• Resolved Weston Ruter

    (@westonruter)


    I just encountered an issue (via support topics) where a site running Aruba HiSpeed Cache will corrupt the markup if the HTML Optimizer feature is enabled. For example, consider the following block markup in the editor:

    <!-- wp:paragraph -->
    <p>This is an XPath: <code>/HTML/BODY/*[1][self::DIV]</code></p>
    <!-- /wp:paragraph -->

    <!-- wp:paragraph -->
    <p>This is a Script:</p>
    <!-- /wp:paragraph -->

    <!-- wp:code -->
    <pre class="wp-block-code"><code>&lt;script>
    /* example script */
    &lt;/script></code></pre>
    <!-- /wp:code -->

    <!-- wp:html -->
    <p data-od-xpath="/HTML/BODY//*[4][self::P]">This has an XPath in a data attribute.</p>
    <!-- /wp:html -->

    <!-- wp:code -->
    <pre class="wp-block-code"><code>&lt;style>
    /* example style */
    &lt;/style></code></pre>
    <!-- /wp:code -->

    Without the HTML Optimizer enabled, this is rendered on the frontend as:

    <p>This is an XPath: <code>/HTML/BODY/*[1][self::DIV]</code></p>

    <p>This is a Script:</p>

    <pre class="wp-block-code"><code>&lt;script>
    /* example script */
    &lt;/script></code></pre>

    <p data-od-xpath="/HTML/BODY//*[4][self::P]">This has an XPath in a data attribute.</p>

    <pre class="wp-block-code"><code>&lt;style>
    /* example style */
    &lt;/style></code></pre>

    However, when the HTML Optimizer is enabled, this is the resulting output:

    <p>This is an XPath: <code>/HTML/BODY &lt;/script&gt;</code></pre> <p data-od-xpath="/HTML/BODY/ &lt;/style&gt;</code></pre>

    The following markup in bold is getting erroneously stripped out:

    <p>This is an XPath: <code>/HTML/BODY/*[1][self::DIV]</code></p>

    <p>This is a Script:</p>

    <pre class="wp-block-code"><code>&lt;script>
    /* example script */

    &lt;/script></code></pre>

    <p data-od-xpath="/HTML/BODY//*[4][self::P]">This has an XPath in a data attribute.</p>

    <pre class="wp-block-code"><code>&lt;style>
    /* example style */

    &lt;/style></code></pre>

    The problematic code is this line:

     $buffer = preg_replace( '@\/\*(.*?)\*\/@s', ' ', $buffer); //remove  comment

    Using regular expressions to manipulate HTML is highly dangerous.
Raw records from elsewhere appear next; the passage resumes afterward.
Relaxed structures from a DFT study of SiN(CH3)2 adsorbed on Si-terminated NbSi2(10-12)

They can include metastable forms and reference structures, such as a clean host or a free molecule. Learned potentials proposed many of the starting structures, and made any amorphous part.

A slab (C2H6NNb27Si61), relaxed in rev-vdW-DF2 with the first 45 atoms held:
97
Lattice="14.3393 0 0 -4.658 10.7008 0 0 0 25" pbc="T T F"
Si 10.837 1.617 6
Si 6.56 2.243 6.037
Si -0.275 5.184 6
Si 9.787 5.81 6.037
Si 2.952 8.751 6
Si -1.325 9.377 6.037
Si 13.782 0.504 6.487
Si 2.67 4.071 6.487
Si 5.897 7.638 6.487
Nb 8.364 0.541 6.881
Si 4.105 1.081 6.863
Nb 11.592 4.108 6.881
Si 7.332 4.648 6.863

I highly recommend you switch to something more robust, such as the HTML API which is available as of WordPress 6.2. In particular, WordPress 6.7 introduced the ability to safely manipulate the text nodes in tags via the ::set_modifiable_text() method.

Viewing 7 replies - 1 through 7 (of 7 total)
  • Thread Starter Weston Ruter

    (@westonruter)

    This is liable to break the Optimization Detective plugin from the WordPress Core Performance team which includes such XPath references.

    Plugin Contributor Aruba Support

    (@arubasupport)

    Dear Customer,
    we have checked the regexp on the code under consideration and there is no evidence of the removal of any tags that could cause the difficulties you have reported.
    We suggest a check among the optimiser plugins active on the site, as they may conflict with each other.
    Best regards

    Thread Starter Weston Ruter

    (@westonruter)

    @arubasupport First of all, I’m not a customer but rather a maintainer of other plugins. I’m also a WordPress core committer.

    Secondly, here is the evidence that shows how your regular expression is inadvertently corrupting HTML: https://3v4l.org/IEJ0P

    Plugin Contributor Aruba Support

    (@arubasupport)

    Dear Weston Ruter
    We would like to inform you that the plugin in question can only be used on WordPress hosting at Aruba Spa.
    Best regards

    Thread Starter Weston Ruter

    (@westonruter)

    @arubasupport Yes, I know. I’ve opened this support topic on behalf of a user of your plugin being hosted on Aruba Spa. See related support topic.

    dolceremy

    (@centoasa)

    I confirm that I am a user and customer of Aruba WordPress managed hosting.

    Plugin Contributor Aruba Support

    (@arubasupport)

    Dear dolceremy,
    with regard to what you have reported, in order to carry out the necessary analysis, we invite you to contact us by requesting assistance through the channel: https://assistenza.aruba.it/home.aspx .
    Best regards

Viewing 7 replies - 1 through 7 (of 7 total)

The topic ‘HTML Optimizer corrupts output’ is closed to new replies.